# PROBLEM DESCRIPTION:
The word "Cmmm": say how many lines of the data below contain it, and give the number alone.

# INPUT DATA:
Calculated properties

1. indium carbide In2C3 in C2/m: DFT (r2SCAN) average In-site bond length (6 nearest neighbors) 2.666 angstrom
2. Ti2Si2TeSe in P4mm, fixed Zr2Si2TeSe cell: r2SCAN-L (remark: doubtful: a control may not isolate what it is meant to, or may not be quite as described) electronic DOS in a window of about ±0.2 eV centered on the Fermi energy 0.304 states/eV per atom
3. CaMn2As2 in P-3m1: HISS (remark: not the ground state) cell volume per atom 23 Å³/atom
4. barium lithium germanide Ba2Li3Ge in R-3m: DFT (r2SCAN) (remark: doubtful: it relaxed to a cell whose proportions differ from the given one's by over 8%) bulk modulus B 17 GPa
5. AgAlSeS in Cc: mBEEF (remark: doubtful) direction-averaged hole mass mh (harmonic mean) 0.778 m0
6. Li4OBr2 in I4/mmm: DD-r2SCANH calculated bandgap 7.7 eV
7. intermetallic TaVSn2 in I4mm: MS-B86bl cell volume per atom 21 Å³/atom
8. intermetallic SrAg2In in F-43m: vdW-DF3-opt2 cell volume per atom 24 Å³/atom
9. Mg4Te5O3 in R3: DFT (PBEsol) cell volume per atom 20 Å³/atom
10. caesium nitrate (CsNO3) in Pmmn, +1% isotropic strain within the (100) plane: DFT (r2SCAN) longest N–neighbour distance in the first coordination sphere 1.257 angstrom, perpendicular strain ε⊥ along the (100) normal -0.694 %
11. magnesium lead mercury sulfide MgPbHg2S4 in Cm: DFT (r2SCAN) average electron effective mass 0.18 m0
12. Cd2HgSe3 in Cmc21: DD-r2SCANH calculated bandgap 1.2 eV
13. Cs2SiCl6 in Fm-3m: MACE-MPA-0 (machine-learned potential) Voigt–Reuss–Hill shear modulus 4.86 GPa, Hill-averaged Young's modulus 12.11 GPa, stiffness matrix element C11 13.81 GPa, stiffness matrix element C12 5.03 GPa, stiffness matrix element C44 5.20 GPa, ν_VRH 0.246
14. Tl3TeBr in C2/m, on the lattice of Tl3TeCl: r2SCAN+rVV10 mean nearest-neighbour distance 3.183 angstrom, average Br-site bond length (5 nearest neighbors) 3.279 angstrom
15. niobium ruthenium nitride Nb2RuN in P-6m2: PET-OMat-S (machine-learned potential) (remark: without LO-TO splitting) maximum zone-center phonon frequency (no LO-TO splitting) 518 cm⁻¹
16. copper gallium aluminum oxide Cu2GaAlO4 in P-3m1, pressure: 12 GPa: HSE06+BSE EB of the lowest-lying direct exciton 0.380 eV, lowest dipole-allowed exciton energy 3.575 eV, n at 589 nm including e–h interaction 2.495
17. barium lutetium tantalate (Ba2LuTaO6) in Fm-3m: hybrid DFT (HSE06) cell volume per atom 15 Å³/atom
18. Cd3Zn2Se3STe in Cm: CHGNet 0.3.0+D3(BJ) (machine-learned potential) cell volume per atom 26 Å³/atom
19. intermetallic AgCu2Al4 in Cmmm: r2SCAN+SOC cell volume per atom 15 Å³/atom
20. Cs3SO4F in P-43m: DFT (PBEsol) (remark: without LO-TO splitting) maximum zone-center phonon frequency (no LO-TO splitting) 1035 cm⁻¹
21. Zn6Te5S in Cm, +1% isotropic strain within the (001) plane: r2SCAN+D3(BJ) lowest zone-center optical phonon frequency (negative if imaginary) 36.00 cm⁻¹
22. Nb2BSb in P6_3/mmc: DFT (r2SCAN) ab-plane electron-phonon resistivity at 300 K 44.56 uOhm cm, phonon-limited electrical resistivity ρc at 300 K 15.48 uOhm cm, electron-phonon coupling constant λ 0.317, electron mean free path (EMFP) at 300 K 7.865 nm
23. zinc telluride (ZnTe) in P6_422: SOGGA cell volume per atom 25 Å³/atom [experiment: ZnTe (F-43m): volume 28.22 Å³/atom (diffraction)]
24. manganese cadmium telluride Mn3CdTe4 in P-43m: hybrid DFT (HSE06) (remark: not the ground state) net magnetic moment μ 1.9 Bohr magnetons per atom
25. barium magnesium silicide BaMgSi in Pnma: DFT (PBEsol) Voigt–Reuss–Hill shear modulus 25.57 GPa, Hill-averaged Young's modulus 62.78 GPa, ν_VRH 0.228, longitudinal acoustic velocity (polycrystalline average) 4.287 km/s, S-wave velocity of the polycrystalline material 2.546 km/s, Debye temperature derived from elastic moduli 281.1 K
26. intermetallic NbRuNiCu in Pmmm: hybrid DFT (HSE06) (remark: without LO-TO splitting) maximum zone-center phonon frequency (no LO-TO splitting) 259 cm⁻¹
27. Hf3InN in Pmmm: DFT (r2SCAN) density 12.27 g/cm^3, mean nearest-neighbour distance 2.390 angstrom, lattice parameter a 3.303 angstrom, unit-cell edge length b 4.314 angstrom, length of lattice vector c 6.311 angstrom, average Hf-site bond length (2 nearest neighbors) 2.213 angstrom
28. aluminum bismuth selenide AlBiSe in P2_1/m: HSE06+D3(BJ) cell volume per atom 27 Å³/atom
29. Mg3Zn2O5 in Immm: PET-OMat-S (machine-learned potential) cell volume per atom 10 Å³/atom
30. intermetallic Ag6Zn in C2/m: hybrid DFT (HSE06) calculated bandgap 0.0 eV
31. intermetallic TaNb2W2Ti in Cmmm: DFT-LDA electronic DOS in a window of about ±0.2 eV centered on the Fermi energy 1.157 states/eV per atom
32. gold copper aluminum oxide AuCuAl2O4 in P-6m2: DFT (PBEsol) (remark: without LO-TO splitting) maximum zone-center phonon frequency (no LO-TO splitting) 804 cm⁻¹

# ANSWER TO THIS PROBLEM:
2